Facebook has made no secret of its opposition to Apple's new privacy settings, which prohibit app developers from tracking iPhone and iPad users without their permission.
The social media company not only ran a recent ad campaign imploring Apple to reverse course, but reportedly considered bringing an antitrust lawsuit against Apple.
Now, continuing its anti-Apple initiative, Facebook has funded a paper that claims Apple's new privacy settings somehow deprive consumers of choices.
“Apple’s update goes beyond any legitimate protection of users’ privacy interests,” University of Florida law professor D. Daniel Sokol and Harvard Business School associate professor Feng Zhu write in their analysis of Apple's new mobile privacy settings. “Apple’s iOS 14 policies reduce consumer choice under the guise of privacy.”

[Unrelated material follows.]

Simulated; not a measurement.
{"formula": "Na6MnTe4", "space_group": "P6_3mc", "property": "spontaneous polarisation and its reversal", "method": {"name": "r²SCAN+rVV10, by the Berry phase along a path from a relaxed non-polar structure, at 0 K", "program": "The DFT code, with our own scripts for that structure, the path, the branch and the barrier", "known_error": "In our tests on 22 ferroelectric phases, the polarisation at 0 K was typically 28% from the one measured at finite temperature and usually too high, by half or more in all five with barriers under 5 meV per atom. At worst it was 6.6 times the measured one in SrBi₂Ta₂O₉ and 3.5 times in Sn₂P₂S₆, or 1.9 and 2.3 times other published values, which we took up only after seeing those misses. No measurement tests the barrier or the field."}, "notes": ["The polarisation is the change from the reference, a non-polar structure halfway to the reversed crystal, on the one branch that the Berry phase follows over 7 points of a path from there to the crystal, which are interpolated and not relaxed. It is the charge that this route carries, and one that moves other atoms, or turns whole molecules, can give another size or the opposite sign.", "The reference was relaxed with its symmetry held, and is given with its own axes, origin and order of sites.", "The shifts of the crystal's sites run from the reference to the crystal, and are measured from the mean of the Te atoms.", "The reference is the top of the path. Another route could be easier.", "Of six far references that were found, DFT was given only the two that a learned potential, PET-OMat, chose after relaxing each itself. No value here is the potential's.", "References were sought only in the cell of the crystal's magnetic order. An antipolar order that needs a larger cell wasn't tried, and could lie far lower, even below the crystal.", "The values leave out spin–orbit coupling.", "The remaining notes are on the crystal's structure and ground state.", "Without a U, the gap in r²SCAN+rVV10 of a compound with moments on an open d shell can be several times too narrow.", "With spin–orbit coupling a gap in r²SCAN+rVV10 is usually too narrow, so it needn't be nearer the real one than the gap without.", "r²SCAN+rVV10 can choose the wrong magnetic order, or give one to a crystal that really has none."], "caution": "Some of these results are doubtful; see the notes after them.", "structure": {"cell": {"a": 9.999, "c": 7.62}, "sites": [["Na", "6c", 0.1498, 0.8502, 0], ["Na", "6c", 0.4738, 0.5262, 0.3271], ["Mn", "2b", "1/3", "2/3", 0.7056], ["Te", "2b", "1/3", "2/3", 0.0644], ["Te", "6c", 0.1842, 0.8158, 0.5964]], "relaxed_in": "r²SCAN+rVV10", "starting_structure": "a measured one from the Crystallography Open Database"}, "values": {"spontaneous_polarisation_μC_per_cm2": 2.9, "switching_barrier_upper_bound_meV_per_atom": 37.3, "polar_well_depth_upper_bound_meV_per_atom": 37.3, "ideal_switching_field_upper_bound_MV_per_cm": null, "its_components_along_the_axes_μC_per_cm2": {"c": -2.9}, "quanta_between_branches_μC_per_cm2": {"c": 18.5}, "shifts_along_the_polarisation_Å": {"Na1": 0.67, "Na2": 0.09, "Mn": -0.89, "Te1": 0.18, "Te2": -0.06}, "reference_band_gap_eV": 1.91, "reference_energy_above_the_crystal_meV_per_atom": 37.3, "reference_structure": {"space_group": "P6_3/mmc", "cell": {"a": 10.301, "c": 6.78}, "sites": [["Na", "6g", 0.5, 0, 0], ["Na", "6h", 0.8455, 0.691, 0.25], ["Mn", "2c", "1/3", "2/3", 0.25], ["Te", "2d", "1/3", "2/3", 0.75], ["Te", "6h", 0.1825, 0.365, 0.25]]}}, "ground_state": {"method": "r²SCAN+rVV10", "program": "dft", "energy_above_hull_meV_per_atom": 6, "magnetic_order": "antiferromagnetic"}, "notes_on_the_results": {"notes": ["No switching field is given, since the polarisation, as interpolated over 4 even steps, grows only slowly along part of the path, or falls there.", "The path has a gap at every point that was calculated.", "The search went on to far references, which take a large shear, or a shift of over 1.2 Å for some atom or 0.56 Å as a root mean square. Their paths' values are printed only for comparison, since a real crystal may well not switch by so long a route.", "A far one, in space group P2_1/c, lies 129 meV per atom above the crystal. Its unrelaxed path's barrier is 149 meV per atom, and it carries 30.6 μC/cm².", "The remaining notes are on the crystal's structure and ground state.", "The ground state's band edges weren't searched for again with spin–orbit coupling, so its gap with that may be too wide."]}, "run_times": {"this_property": ["r²SCAN+rVV10 relaxation, 6 runs (44 atoms, spin-polarised): from 27 s (2×2×2 k-mesh, 2 steps) to 2.1 min (12 k-points, 12 steps) on 16 vCPUs (AMD EPYC), summing to 6.6 min.", "r²SCAN+rVV10 single point, 3 runs (44 atoms, spin-polarised): from 50 s (45 k-points) to 95 s (32 k-points) on 16 vCPUs (AMD EPYC), summing to 3.4 min.", "r²SCAN+rVV10 single point with band energies, 4 runs (44 atoms, spin-polarised): from 62 s (45 k-points, bands at 5 k-points) to 4.8 min (32 k-points, bands at 79 k-points) on 16 vCPUs (AMD EPYC), summing to 10 min.", "r²SCAN+rVV10 single point with Berry-phase polarisation, 17 runs (44 atoms, 3×3×3 k-mesh, spin-polarised): 36 to 96 s each on 16 vCPUs (AMD EPYC), summing to 19 min.", "The learned potential PET-OMat, screening of polarisation-switching paths (44 atoms, 6 paths): 40 s on 4 vCPUs (Intel Xeon).", "Together these used 10 vCPU-hours."]}}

Their conclusion rests on a series of assumptions that appear questionable, at best.
First, the authors contend that Apple's interface -- which tells consumers that an app is seeking permission to track them, and asks people to choose whether or not to allow tracking -- is “ominous and misleading” and will result in low opt-in rates.
Those low opt-in rates, in turn, will “decimate the ad-based business model” -- apparently because the authors think non-personalized ads won't command enough revenue for developers. The result, according to the authors, will be fewer free apps for Apple devices, which will push consumers toward either purchasing apps, or using Apple's proprietary ones.
There are some obvious flaws in this logic, starting with the idea that people won't opt in to tracking due to a supposedly misleading interface.
First of all, some evidence suggests that many people are opting in to tracking.
As for people who don't opt in, there's a simpler explanation than allegedly “ominous” language: They don't want to be tracked.
That rationale would be consistent with voluminous research dating back to at least 2009, when professors at University of Pennsylvania's Annenberg School for Communication and the University of California, Berkeley, School of Law released a study showing that two out of three web users don't want customized ads.
Subsequent studies confirmed those results. A Pew study from 2012 found that 73% of web users don't want to receive ads targeted based on behavior.
Two years later, Pew reported that around two in three adults want the government to restrict advertisers' use of people's personal information.
More recently, a Pew study from late 2019 found that 81% of American adults believe the risks of data collection outweigh the benefits.
What's more, consumers aren't just expressing these opinions to researchers. People are also doing so at the voting booth.
Last November, California voters approved a ballot initiative that expanded the state's already broad privacy law. That makes it harder for companies to use data about race, ethnicity, health, or finances for advertising, and aims to guarantee that consumers can opt out of ad-targeting based on their online and app activity.
Earlier this year, Virginia passed a new privacy law. Other states, including New York, are considering new legislation.
The authors also assert that Apple's use of the word of “tracking” is misleading, in part because it includes the sharing of email lists (or other identifiers) with ad networks.
“Apple’s definition of 'tracking' extends well beyond what most users would consider 'tracking' (i.e., following their activity throughout the internet),” the authors declare.
The academics also suggest that ads are either targeted or irrelevant, without taking into account the possibilities of contextual advertising.
While much of their analysis hinges on dubious arguments, Sokol and Zhu raise at least one point that could warrant a closer look. They argue that Apple's policies unfairly advantage its own apps and services, which collect ad-targeting data on an opt-out basis.
“Apple’s own advertising service will play by an entirely different set of rules, giving Apple a significant advantage over competitors, whom Apple requires to adhere to the new policy,” the researchers write.
The company's model -- which appears at least somewhat similar to Google's controversial Federated Learning of Cohorts -- relies on placing people into marketing segments of at least 5,000 people. Apple also says the data it uses is aggregated and doesn't identify individual users.